Updated: 2006-10-13 14:06

Definition 1

An intermediary between an issuer of a security and the investing public, usually an investment bank.

Definition 2

An issuer of insurance policies.

In terms of investment, it means a company or other entity that administers the public issuance and distribution of securities from a corporation or other issuing body. An underwriter works closely with the issuing body to determine the offering price of the securities, buys them from the issuer and sells them to investors via the underwriter's distribution network.

Underwriters generally receive underwriting fees from their issuing clients, but they also usually earn profits when selling the underwritten shares to investors. However, underwriters assume the responsibility of distributing a securities issue to the public. If they can't sell all of the securities at the specified offering price, they may be forced to sell the securities for less than they paid for them, or retain the securities themselves.

In insurance, underwriter is a company that assumes the cost risk of death, fire, theft, illness, etc., in exchange for payments, called premiums.

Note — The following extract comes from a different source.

Simulation summary

According to r²SCAN, the (111) facet of HfZr2 [C2/m] has a surface energy γ of 1.89 J/m2. According to GGA-PBE, the (111) facet of CsCl-type LaZn [Pm-3m] has a surface energy γ of 0.91 J/m2. According to r²SCAN, the (110) facet of CaGa4 [C2/m] has a surface energy γ of 0.73 J/m2. At the r²SCAN level, the (100) facet of Sr3ThN3 [Pm-3m] shows a surface energy γ of 0.48 J/m2. According to GGA-PBE, the (111) facet of AcIr2 [Fd-3m] has a surface energy γ of 1.40 J/m2. According to r2SCAN+rVV10, the (10-12) facet of Li2ThN2 [P-3m1] has a surface energy γ of 1.15 J/m2. According to GGA-PBE, the (001) surface of CsTc2P2 [I4/mmm] (another cut) has a surface energy γ of 0.60 J/m2. At the r2SCAN+rVV10 level, the (110) facet of B2 YAl shows a surface energy γ of 1.28 J/m2. According to r²SCAN, the (10-10) facet of Lu2O2S [P63/mmc] has a surface energy γ of 1.04 J/m2. At the r²SCAN level, the (101) facet of RaPd2P2 [P4/nmm] shows a surface energy γ of 0.54 J/m2. According to GGA-PBE, the (101) facet of ThNi [Pnma] (no spin) has a surface energy γ of 1.13 J/m2. According to r²SCAN, the (010) facet of BaSn [Cmcm] has a surface energy γ of 0.30 J/m2. At the GGA-PBE level, the (001) surface of KNi2Si2 [I4/mmm] (no spin) shows a surface energy γ of 0.38 J/m2. According to r2SCAN+rVV10, the (111) facet of LiGaGe [F-43m] (remark: may be polar) has a surface energy γ of 0.94 J/m2. At the r2SCAN+rVV10 level, the (10-10) facet of α-BeO shows a surface energy γ of 1.78 J/m2. According to r²SCAN, the (10-11) surface of BeZnAl6As8 [P3m1] (remark: perhaps lowered by a distortion) has a surface energy γ of 0.71 J/m2. At the r²SCAN level, the (01-12) facet of Ni2In2Ga [P-3m1] (no spin) shows a surface energy γ of 1.17 J/m2. According to GGA-PBE, the (001) facet of BaRh2P2 [I4/mmm] has a surface energy γ of 0.58 J/m2. At the r2SCAN+rVV10 level, the (001) facet of Ce4H(NH2)3N4 [Pm] shows a surface energy γ of 0.32 J/m2. At the r2SCAN+rVV10 level, the (01-2) surface of Na3TaBr2F6 [P-1] (remark: perhaps lowered by a distortion) shows a surface energy γ of 0.24 J/m2. At the r2SCAN+rVV10 level, the (10-11) facet of BiTeCl [P63mc] shows a surface energy γ of 0.48 J/m2. According to r²SCAN, the (100) surface of PrBS3 [Pna21] has a surface energy γ of 0.41 J/m2. According to GGA-PBE, the (100) facet of SrCu4Sn2 [I4/mcm] (another cut) has a surface energy γ of 0.83 J/m2. According to r2SCAN+rVV10, the (110) surface of Sr3BiN [Pm-3m] has a surface energy γ of 0.87 J/m2.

Also as a marketing term, underwriter refers to sponsor of an event, program, or project whose contribution covers either all or a major portion of the expenses. An event underwriter may be a title sponsor who has the project named after them, such as the Virginia Slims Tennis Tournament or the Pepsi Center. An underwriter has substantial control over the event or project and over the participation and visibility of lesser contributors. Nonprofit organizations rely upon underwriters to support many events and programs but must give up some of their independence in exchange.

While in real estate, an underwriter is one who insures another or takes certain Risks. In Mortgage lending, the one who approves or denies a loan based on the property and the applicant. In securities, it is the Broker that sells the issue and, unless sold on a "best efforts" basis, agrees to purchase the shares not bought by the public. Example: The underwriter analyzed the loan submission package carefully, because she didn't want her firm to accept excessive risk.